Work item:
Using the text on virtual worlds and digital scarcity, explain in one to three sentences why the situation in virtual worlds is described as "even worse" than the cases of Facebook and national currencies.

Selected extract:
All the value in Facebook is generated by the user content and yet Facebook controls the whole show. People put their faith in the value of national currencies, despite not being backed by anything, only to have central banks increasing the money supply and diluting its value.
In virtual worlds the situation is even worse because it includes both of the above. Not only do the digital items that gamers value so much belong to the games companies, but so does the world itself. They can make more or remove existing items at will, and the same goes for any in-game currency like Fortnite V-bucks. Furthermore, if their business decisions are unsound or their product just gets old, entire worlds can be discontinued.
What’s the problem here? It’s scarcity, or lack thereof. Things are valuable because not everyone can have them at the same time. In the digital world things are only as scarce as the database that says they are. Except on the blockchain. This was one of blockchain’s biggest innovations. Digital scarcity.
On a blockchain like Ethereum, skins, trophies and other in-game items can be tokenized and thus made digitally scarce assets in their own right. These assets can exist whether the game does or not. They can also possibly be carried over into other game worlds. This is easy enough to do and would allow the value of these new digital assets to float freely without the central intervention of a games company or its shareholders.
In fact, one of the funny bits of crypto lore going around is that Vitalik Buterin, the founder of Ethereum, actually created it partly because of similar shenanigans that affected his World of Warcraft avatar.
“I happily played World of Warcraft during 2007-2010, but one day Blizzard removed the damage component from my beloved warlock’s Siphon Life spell. I cried myself to sleep, and on that day I realized what horrors centralized services can bring.”
If you want to take things even further, entire virtual worlds will eventually be hosted on blockchains and be run by the community. It’s just a matter of someone coming up with a Fortnite-killer and allowing it to run in a decentralized manner.
Back to Fortnite
This is all well and good, however, if the Fortnite trend is anything to go by, then digital scarcity and ownership over their videogame labors may not really be what the kids are after.
Fortnite has managed to take over the world of online gaming while being simpler than any of the other games we have discussed throughout this article. 100-player battle royals that go on ad infinitum, with a tentative plot that allows the company to routinely change the world these battles take place in.

Given information:
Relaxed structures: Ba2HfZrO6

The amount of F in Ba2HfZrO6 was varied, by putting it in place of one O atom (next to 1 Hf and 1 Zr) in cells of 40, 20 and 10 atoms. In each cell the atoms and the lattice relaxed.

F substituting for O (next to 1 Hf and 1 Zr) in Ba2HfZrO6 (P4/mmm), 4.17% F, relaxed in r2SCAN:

* * *

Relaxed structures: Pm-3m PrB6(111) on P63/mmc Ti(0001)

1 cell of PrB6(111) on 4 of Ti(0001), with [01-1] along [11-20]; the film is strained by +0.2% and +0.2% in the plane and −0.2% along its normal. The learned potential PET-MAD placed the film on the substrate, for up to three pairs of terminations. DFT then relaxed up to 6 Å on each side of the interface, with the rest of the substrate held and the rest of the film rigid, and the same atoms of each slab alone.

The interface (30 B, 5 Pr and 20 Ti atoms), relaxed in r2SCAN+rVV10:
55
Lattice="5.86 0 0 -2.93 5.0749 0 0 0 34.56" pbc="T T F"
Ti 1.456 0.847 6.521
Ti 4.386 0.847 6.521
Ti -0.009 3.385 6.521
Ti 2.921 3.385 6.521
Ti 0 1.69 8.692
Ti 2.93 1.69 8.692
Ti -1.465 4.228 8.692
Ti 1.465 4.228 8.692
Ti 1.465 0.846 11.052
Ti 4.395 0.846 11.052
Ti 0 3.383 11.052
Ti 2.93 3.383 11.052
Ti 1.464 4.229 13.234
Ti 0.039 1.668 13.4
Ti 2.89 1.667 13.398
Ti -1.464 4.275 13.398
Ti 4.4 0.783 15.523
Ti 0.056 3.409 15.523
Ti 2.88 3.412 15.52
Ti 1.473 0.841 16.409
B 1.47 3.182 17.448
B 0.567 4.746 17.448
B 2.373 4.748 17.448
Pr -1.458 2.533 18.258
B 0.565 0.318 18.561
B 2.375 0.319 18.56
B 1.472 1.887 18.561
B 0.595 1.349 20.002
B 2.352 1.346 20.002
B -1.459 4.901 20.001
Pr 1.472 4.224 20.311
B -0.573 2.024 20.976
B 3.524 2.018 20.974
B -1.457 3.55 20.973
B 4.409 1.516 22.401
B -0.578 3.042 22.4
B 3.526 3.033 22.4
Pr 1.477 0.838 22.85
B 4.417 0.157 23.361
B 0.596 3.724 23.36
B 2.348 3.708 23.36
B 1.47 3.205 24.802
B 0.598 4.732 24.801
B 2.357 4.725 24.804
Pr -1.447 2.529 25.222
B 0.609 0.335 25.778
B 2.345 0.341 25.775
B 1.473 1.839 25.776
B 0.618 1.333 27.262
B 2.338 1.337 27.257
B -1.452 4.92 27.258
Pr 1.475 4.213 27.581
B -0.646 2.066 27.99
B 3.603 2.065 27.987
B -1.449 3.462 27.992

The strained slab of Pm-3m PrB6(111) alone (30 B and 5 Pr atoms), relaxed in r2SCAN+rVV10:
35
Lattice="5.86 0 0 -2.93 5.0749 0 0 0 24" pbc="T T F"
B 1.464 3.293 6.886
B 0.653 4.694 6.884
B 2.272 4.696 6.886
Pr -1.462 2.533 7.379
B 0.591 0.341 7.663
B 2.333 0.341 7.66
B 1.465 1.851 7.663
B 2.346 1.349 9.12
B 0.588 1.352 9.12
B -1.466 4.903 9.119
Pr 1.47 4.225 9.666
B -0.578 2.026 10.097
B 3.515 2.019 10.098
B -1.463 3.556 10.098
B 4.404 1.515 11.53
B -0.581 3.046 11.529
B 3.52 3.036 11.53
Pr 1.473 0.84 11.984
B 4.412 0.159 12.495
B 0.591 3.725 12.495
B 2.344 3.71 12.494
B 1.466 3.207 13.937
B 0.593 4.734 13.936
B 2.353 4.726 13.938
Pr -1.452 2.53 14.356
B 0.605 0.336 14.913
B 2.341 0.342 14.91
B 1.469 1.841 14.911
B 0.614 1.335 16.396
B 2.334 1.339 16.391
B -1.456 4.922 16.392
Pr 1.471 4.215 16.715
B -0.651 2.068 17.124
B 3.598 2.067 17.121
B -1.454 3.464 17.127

Response to the task:
The situation in virtual worlds is even worse because it includes both of the other problems. The games companies own the digital items that gamers value as well as the world itself, and they can make more or remove existing items and in-game currency at will. Entire worlds can also be discontinued if the companies' business decisions are unsound or their product gets old.